WHAT THE TASK REQUIRES: Check each statement against the abstract on turbulence in the circumgalactic medium, together with its figure caption. Answer yes if the statement agrees with the text and no if it does not, and quote the deciding words each time. (a) Gas accretion in the turbulence-dominated systems is regulated by the cooling rate. (b) Thermal pressure support is small at the inner radii. (c) The turbulent velocity decreases when it is lower than the mean inflow velocity $|u_r|$.

SOURCE EXTRACT:

━━━━

Accretion-Driven Turbulence in the Circumgalactic Medium

Abstract

Both observations and hydrodynamic simulations suggest that turbulence is ubiquitous in the circumgalactic medium (CGM). We study the development and properties of CGM turbulence driven by accretion in halo masses of $10^{10}-10^{13}\,{\rm M}_\odot$ at redshifts $0\leq z\lesssim 2$, thus providing a baseline for additional turbulence driving processes such as galaxy feedback. Using analytic considerations and idealized hydrodynamical simulations we demonstrate that in halos with mass up to $\sim10^{12}\,{\rm M}_\odot$, even mild turbulent velocities near the virial radius of $σ_{\rm t}(R_{\rm vir})\sim 10\,{\rm km \, s^{-1}}$ are enhanced by the accretion process so that turbulent velocities are comparable to the virial velocity at inner CGM radii, with $σ_{\rm t}(0.1\,R_{\rm vir})\approx v_{\rm vir}\sim 100\,{\rm km \, s^{-1}}$. Rapid cooling at these inner radii further implies that thermal pressure support is small, and the gas is dominated by the cool and warm ($\sim10^4-10^5\,{\rm K}$) phases. Inner CGM energetics are thus dominated by turbulence, with gas density distributions and velocity structure functions similar to those seen in simulations of isothermal supersonic ISM turbulence, rather than those seen in subsonically turbulent stratified media such as the ICM. The gas accretion rate in these systems is regulated by the turbulence dissipation rate rather than by the cooling rate as in more massive halos. We argue that galaxy feedback is unlikely to qualitatively change our conclusions unless it continuously injects high specific energy material ($\gg v^2_{\rm vir}$) into the CGM. Such `turbulence-dominated' CGM can be identified in observations via the predicted wide lognormal ionization distributions and large velocity dispersions in UV absorption spectra, particularly in the inner CGM of $\sim L^\star$ and lower-mass halos.

Figures (14)

• Figure 1: Lagrangian evolution of the turbulent velocity in inflows, versus the ratio of the turbulent velocity to the mean inflow velocity. Calculation is based on eqn. (\ref{['eq:turbulence_combine']}) from Robertson & Goldreich (2012) assuming $\eta=1$. The turbulent velocity increases when it is lower than $|u_r|$ and decreases when it is higher than $|u_r|$, converging to $\sigma_{\rm t}=|u_r|$.

━━━━

AVAILABLE DATA:
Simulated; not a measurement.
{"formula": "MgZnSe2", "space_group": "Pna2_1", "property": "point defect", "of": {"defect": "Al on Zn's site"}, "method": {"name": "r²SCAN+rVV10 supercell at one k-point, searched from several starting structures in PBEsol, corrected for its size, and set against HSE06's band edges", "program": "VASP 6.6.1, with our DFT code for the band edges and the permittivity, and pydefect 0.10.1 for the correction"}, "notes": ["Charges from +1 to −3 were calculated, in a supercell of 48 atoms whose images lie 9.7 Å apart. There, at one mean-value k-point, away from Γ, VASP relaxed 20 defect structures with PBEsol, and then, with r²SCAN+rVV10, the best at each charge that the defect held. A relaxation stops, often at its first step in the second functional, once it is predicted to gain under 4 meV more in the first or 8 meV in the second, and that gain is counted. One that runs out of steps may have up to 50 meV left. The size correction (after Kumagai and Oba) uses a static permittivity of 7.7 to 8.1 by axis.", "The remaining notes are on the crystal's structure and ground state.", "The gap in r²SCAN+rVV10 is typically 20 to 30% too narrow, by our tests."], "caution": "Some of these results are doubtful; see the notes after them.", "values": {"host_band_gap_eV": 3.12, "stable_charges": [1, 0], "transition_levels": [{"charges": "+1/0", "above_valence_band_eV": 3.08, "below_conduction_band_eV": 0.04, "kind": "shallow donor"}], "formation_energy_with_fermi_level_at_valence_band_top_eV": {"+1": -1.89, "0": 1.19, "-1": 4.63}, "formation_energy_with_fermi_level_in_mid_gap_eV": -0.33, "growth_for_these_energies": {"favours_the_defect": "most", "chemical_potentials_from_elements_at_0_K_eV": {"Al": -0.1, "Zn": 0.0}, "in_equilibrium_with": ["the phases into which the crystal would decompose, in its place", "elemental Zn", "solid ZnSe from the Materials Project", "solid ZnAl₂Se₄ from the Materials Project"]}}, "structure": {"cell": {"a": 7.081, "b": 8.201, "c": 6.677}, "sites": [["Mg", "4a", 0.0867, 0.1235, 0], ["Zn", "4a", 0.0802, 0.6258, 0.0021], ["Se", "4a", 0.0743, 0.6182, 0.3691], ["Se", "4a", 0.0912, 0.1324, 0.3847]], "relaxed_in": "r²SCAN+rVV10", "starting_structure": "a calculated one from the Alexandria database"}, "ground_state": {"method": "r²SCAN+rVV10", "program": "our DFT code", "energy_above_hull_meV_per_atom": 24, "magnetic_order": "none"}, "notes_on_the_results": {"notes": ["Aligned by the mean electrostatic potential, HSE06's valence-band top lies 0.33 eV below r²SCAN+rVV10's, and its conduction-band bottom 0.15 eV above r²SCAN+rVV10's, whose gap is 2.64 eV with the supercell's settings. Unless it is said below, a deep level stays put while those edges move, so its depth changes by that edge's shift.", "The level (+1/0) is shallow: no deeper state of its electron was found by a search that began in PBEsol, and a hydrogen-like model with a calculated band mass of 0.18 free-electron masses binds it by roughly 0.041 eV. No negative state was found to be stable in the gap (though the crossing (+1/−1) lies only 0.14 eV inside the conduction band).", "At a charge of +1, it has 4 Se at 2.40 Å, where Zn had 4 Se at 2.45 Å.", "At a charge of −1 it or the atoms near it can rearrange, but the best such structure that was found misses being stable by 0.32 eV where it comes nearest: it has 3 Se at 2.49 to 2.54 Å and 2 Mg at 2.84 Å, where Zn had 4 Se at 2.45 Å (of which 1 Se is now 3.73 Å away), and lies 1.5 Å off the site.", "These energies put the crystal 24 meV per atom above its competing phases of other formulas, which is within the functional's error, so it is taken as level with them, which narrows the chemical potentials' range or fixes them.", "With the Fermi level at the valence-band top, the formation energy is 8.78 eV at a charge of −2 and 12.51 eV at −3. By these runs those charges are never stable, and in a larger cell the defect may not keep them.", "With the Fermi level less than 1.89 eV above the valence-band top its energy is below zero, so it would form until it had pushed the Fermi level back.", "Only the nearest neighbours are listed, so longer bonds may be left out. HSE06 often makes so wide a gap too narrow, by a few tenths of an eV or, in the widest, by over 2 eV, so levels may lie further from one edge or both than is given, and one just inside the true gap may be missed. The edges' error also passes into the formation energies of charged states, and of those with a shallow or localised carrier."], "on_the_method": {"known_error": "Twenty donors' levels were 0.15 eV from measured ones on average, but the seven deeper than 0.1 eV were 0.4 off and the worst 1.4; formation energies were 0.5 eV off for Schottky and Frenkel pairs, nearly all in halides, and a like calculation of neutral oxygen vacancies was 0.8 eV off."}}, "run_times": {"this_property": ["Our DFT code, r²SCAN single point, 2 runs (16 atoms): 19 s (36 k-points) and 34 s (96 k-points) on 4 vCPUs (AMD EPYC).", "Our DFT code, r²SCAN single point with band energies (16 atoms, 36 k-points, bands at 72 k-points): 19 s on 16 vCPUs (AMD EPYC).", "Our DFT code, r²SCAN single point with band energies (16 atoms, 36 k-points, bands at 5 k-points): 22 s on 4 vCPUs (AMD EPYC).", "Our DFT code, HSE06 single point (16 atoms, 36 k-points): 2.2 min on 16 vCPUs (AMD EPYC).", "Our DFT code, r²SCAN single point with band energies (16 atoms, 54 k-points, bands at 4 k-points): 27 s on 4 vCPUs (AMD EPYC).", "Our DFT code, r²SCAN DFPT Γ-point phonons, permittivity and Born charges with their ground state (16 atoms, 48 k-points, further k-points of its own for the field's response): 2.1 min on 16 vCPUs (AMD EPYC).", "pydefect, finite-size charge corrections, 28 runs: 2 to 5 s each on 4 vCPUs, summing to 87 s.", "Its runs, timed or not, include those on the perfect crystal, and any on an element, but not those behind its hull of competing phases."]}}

━━━━

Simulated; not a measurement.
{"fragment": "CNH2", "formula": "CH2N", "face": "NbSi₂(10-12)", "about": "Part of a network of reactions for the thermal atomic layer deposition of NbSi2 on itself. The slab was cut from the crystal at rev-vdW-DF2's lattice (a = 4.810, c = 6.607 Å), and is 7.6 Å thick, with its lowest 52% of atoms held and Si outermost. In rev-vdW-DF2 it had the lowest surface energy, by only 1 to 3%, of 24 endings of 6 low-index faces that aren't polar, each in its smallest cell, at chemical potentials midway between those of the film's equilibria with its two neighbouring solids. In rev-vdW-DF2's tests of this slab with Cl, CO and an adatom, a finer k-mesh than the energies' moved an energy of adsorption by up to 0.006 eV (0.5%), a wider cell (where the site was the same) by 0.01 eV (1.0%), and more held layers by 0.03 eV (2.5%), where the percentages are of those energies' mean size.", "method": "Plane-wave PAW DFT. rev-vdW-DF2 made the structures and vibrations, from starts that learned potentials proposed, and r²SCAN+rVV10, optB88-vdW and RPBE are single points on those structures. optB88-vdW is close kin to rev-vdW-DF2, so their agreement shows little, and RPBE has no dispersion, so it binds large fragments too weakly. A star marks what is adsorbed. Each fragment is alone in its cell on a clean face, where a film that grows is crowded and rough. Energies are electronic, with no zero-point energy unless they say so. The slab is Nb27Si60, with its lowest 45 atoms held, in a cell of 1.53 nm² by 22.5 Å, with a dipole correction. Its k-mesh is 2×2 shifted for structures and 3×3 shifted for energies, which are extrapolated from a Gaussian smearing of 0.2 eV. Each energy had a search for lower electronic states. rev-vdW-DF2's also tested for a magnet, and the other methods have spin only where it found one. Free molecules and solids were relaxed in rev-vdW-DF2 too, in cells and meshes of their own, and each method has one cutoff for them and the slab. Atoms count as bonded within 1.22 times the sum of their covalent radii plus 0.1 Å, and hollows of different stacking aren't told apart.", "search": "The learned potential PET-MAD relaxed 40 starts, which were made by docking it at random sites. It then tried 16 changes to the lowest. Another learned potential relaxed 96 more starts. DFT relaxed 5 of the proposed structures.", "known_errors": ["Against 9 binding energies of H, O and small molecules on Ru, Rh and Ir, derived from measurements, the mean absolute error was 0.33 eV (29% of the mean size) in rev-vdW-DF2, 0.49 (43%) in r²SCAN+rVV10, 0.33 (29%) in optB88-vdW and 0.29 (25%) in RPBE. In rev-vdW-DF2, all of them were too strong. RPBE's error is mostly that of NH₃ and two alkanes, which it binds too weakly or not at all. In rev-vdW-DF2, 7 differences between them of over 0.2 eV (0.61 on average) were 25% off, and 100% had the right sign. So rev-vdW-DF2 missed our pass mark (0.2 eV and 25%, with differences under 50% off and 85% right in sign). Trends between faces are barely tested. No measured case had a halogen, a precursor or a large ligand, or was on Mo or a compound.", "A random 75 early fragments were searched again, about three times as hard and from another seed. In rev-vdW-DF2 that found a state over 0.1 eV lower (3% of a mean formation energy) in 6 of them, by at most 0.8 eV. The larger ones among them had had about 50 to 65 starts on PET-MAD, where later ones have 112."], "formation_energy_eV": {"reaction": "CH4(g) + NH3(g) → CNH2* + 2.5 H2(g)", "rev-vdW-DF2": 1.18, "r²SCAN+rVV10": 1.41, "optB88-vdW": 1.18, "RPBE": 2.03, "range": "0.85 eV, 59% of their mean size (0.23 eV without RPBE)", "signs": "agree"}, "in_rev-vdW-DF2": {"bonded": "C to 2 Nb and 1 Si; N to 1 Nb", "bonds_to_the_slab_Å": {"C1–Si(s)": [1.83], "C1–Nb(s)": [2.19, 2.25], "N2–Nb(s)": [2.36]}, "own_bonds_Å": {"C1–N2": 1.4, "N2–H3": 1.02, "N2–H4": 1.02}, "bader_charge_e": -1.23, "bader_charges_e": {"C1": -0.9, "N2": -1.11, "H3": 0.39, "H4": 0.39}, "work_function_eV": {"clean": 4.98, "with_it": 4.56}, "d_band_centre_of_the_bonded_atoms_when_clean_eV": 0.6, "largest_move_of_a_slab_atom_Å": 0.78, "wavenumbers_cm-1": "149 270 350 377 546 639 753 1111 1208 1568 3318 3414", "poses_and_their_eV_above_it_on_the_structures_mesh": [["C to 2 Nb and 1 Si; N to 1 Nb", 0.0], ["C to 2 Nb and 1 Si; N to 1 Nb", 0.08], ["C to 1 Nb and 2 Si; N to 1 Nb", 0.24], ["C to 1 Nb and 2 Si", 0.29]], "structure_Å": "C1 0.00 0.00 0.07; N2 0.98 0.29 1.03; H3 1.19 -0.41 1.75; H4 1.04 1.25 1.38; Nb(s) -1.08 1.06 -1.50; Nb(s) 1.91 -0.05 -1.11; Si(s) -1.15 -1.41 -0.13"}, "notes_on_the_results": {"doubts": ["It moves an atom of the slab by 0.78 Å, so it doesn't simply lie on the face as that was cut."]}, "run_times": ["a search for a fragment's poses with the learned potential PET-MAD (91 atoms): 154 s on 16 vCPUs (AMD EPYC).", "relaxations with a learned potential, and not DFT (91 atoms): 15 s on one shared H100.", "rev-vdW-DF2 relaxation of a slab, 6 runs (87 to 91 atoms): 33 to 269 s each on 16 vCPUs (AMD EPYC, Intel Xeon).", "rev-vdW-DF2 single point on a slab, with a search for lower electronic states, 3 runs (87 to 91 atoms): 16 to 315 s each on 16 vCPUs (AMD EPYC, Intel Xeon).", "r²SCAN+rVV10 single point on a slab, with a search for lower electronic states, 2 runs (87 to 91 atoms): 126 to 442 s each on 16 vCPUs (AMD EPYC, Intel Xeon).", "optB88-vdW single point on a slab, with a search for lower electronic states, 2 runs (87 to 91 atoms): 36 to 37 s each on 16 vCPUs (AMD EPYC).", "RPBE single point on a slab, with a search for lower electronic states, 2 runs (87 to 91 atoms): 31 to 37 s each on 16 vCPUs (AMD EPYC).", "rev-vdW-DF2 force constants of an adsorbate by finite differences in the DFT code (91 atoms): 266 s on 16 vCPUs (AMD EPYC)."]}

━━━━

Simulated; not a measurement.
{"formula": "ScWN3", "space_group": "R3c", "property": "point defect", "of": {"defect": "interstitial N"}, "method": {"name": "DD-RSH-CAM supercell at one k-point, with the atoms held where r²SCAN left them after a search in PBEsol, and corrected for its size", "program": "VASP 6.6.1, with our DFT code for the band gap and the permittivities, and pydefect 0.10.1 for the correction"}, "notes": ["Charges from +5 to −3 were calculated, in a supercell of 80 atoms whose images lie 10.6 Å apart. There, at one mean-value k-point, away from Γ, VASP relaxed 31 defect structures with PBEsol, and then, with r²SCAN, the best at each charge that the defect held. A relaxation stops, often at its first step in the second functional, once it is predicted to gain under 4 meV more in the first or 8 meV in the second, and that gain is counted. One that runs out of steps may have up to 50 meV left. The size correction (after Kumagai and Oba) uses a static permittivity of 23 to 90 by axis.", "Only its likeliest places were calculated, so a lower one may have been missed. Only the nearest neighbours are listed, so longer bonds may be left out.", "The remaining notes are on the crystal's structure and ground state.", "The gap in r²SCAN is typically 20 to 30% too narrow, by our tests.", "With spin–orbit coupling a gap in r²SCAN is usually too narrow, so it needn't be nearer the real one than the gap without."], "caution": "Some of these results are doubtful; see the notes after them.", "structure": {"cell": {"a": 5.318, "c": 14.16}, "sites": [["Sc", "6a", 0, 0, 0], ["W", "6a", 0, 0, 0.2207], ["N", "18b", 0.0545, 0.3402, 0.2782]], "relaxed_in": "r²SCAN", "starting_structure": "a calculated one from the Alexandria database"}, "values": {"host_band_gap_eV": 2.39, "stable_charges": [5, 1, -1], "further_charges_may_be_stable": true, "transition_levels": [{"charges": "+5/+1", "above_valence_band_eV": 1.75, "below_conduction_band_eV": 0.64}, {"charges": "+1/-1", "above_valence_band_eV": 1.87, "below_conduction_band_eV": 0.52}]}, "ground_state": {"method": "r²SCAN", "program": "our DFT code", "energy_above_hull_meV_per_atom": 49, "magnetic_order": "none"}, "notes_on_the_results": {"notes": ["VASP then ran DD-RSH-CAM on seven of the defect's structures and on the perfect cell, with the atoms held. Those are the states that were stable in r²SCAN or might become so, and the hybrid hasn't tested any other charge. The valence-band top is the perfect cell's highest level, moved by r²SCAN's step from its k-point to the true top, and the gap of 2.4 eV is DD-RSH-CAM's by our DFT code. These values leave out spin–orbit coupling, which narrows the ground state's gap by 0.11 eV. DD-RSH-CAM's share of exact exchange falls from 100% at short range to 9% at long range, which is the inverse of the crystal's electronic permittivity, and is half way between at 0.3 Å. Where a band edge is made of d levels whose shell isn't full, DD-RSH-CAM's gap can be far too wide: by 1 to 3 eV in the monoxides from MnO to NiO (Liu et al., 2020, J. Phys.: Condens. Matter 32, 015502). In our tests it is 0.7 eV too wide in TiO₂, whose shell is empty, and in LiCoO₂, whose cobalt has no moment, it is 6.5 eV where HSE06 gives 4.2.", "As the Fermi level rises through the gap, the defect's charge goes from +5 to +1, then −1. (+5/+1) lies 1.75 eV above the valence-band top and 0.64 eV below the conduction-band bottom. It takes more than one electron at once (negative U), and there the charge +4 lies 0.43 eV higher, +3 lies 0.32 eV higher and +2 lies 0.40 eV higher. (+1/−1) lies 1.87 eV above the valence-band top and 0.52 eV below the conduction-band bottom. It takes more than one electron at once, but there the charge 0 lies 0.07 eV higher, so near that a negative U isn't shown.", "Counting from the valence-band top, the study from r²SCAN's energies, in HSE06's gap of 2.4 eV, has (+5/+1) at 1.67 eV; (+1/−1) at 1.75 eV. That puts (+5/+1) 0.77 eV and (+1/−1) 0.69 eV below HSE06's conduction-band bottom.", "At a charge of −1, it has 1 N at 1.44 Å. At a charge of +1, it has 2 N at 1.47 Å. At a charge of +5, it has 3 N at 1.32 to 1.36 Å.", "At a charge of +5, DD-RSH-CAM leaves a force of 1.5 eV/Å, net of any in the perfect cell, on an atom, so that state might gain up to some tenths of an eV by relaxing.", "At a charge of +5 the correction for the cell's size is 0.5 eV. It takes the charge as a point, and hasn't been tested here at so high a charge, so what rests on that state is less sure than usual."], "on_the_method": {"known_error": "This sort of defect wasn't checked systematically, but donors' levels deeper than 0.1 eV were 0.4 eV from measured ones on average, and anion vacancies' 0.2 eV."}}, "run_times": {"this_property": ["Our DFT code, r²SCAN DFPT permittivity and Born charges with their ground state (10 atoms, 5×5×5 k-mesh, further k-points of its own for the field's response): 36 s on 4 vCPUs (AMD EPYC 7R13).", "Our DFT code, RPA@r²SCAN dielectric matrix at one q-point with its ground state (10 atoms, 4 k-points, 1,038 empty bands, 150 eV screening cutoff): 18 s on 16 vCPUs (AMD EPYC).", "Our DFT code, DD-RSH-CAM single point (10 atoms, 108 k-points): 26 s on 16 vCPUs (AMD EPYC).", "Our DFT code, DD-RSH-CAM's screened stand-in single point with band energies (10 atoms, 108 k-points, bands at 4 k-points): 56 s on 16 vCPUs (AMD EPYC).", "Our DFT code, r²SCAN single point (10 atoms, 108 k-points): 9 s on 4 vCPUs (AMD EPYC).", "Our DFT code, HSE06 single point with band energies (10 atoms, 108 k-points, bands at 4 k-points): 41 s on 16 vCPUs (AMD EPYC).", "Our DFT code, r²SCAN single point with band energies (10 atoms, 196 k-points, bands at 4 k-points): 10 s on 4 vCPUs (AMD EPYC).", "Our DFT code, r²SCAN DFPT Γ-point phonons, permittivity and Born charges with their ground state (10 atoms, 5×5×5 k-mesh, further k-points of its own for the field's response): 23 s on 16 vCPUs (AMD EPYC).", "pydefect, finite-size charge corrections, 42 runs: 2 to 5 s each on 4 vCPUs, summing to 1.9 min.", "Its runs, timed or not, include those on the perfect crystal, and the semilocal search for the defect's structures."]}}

━━━━

SOLUTION:
(a) No: "The gas accretion rate in these systems is regulated by the turbulence dissipation rate rather than by the cooling rate as in more massive halos."
(b) Yes: "Rapid cooling at these inner radii further implies that thermal pressure support is small".
(c) No: "The turbulent velocity increases when it is lower than $|u_r|$".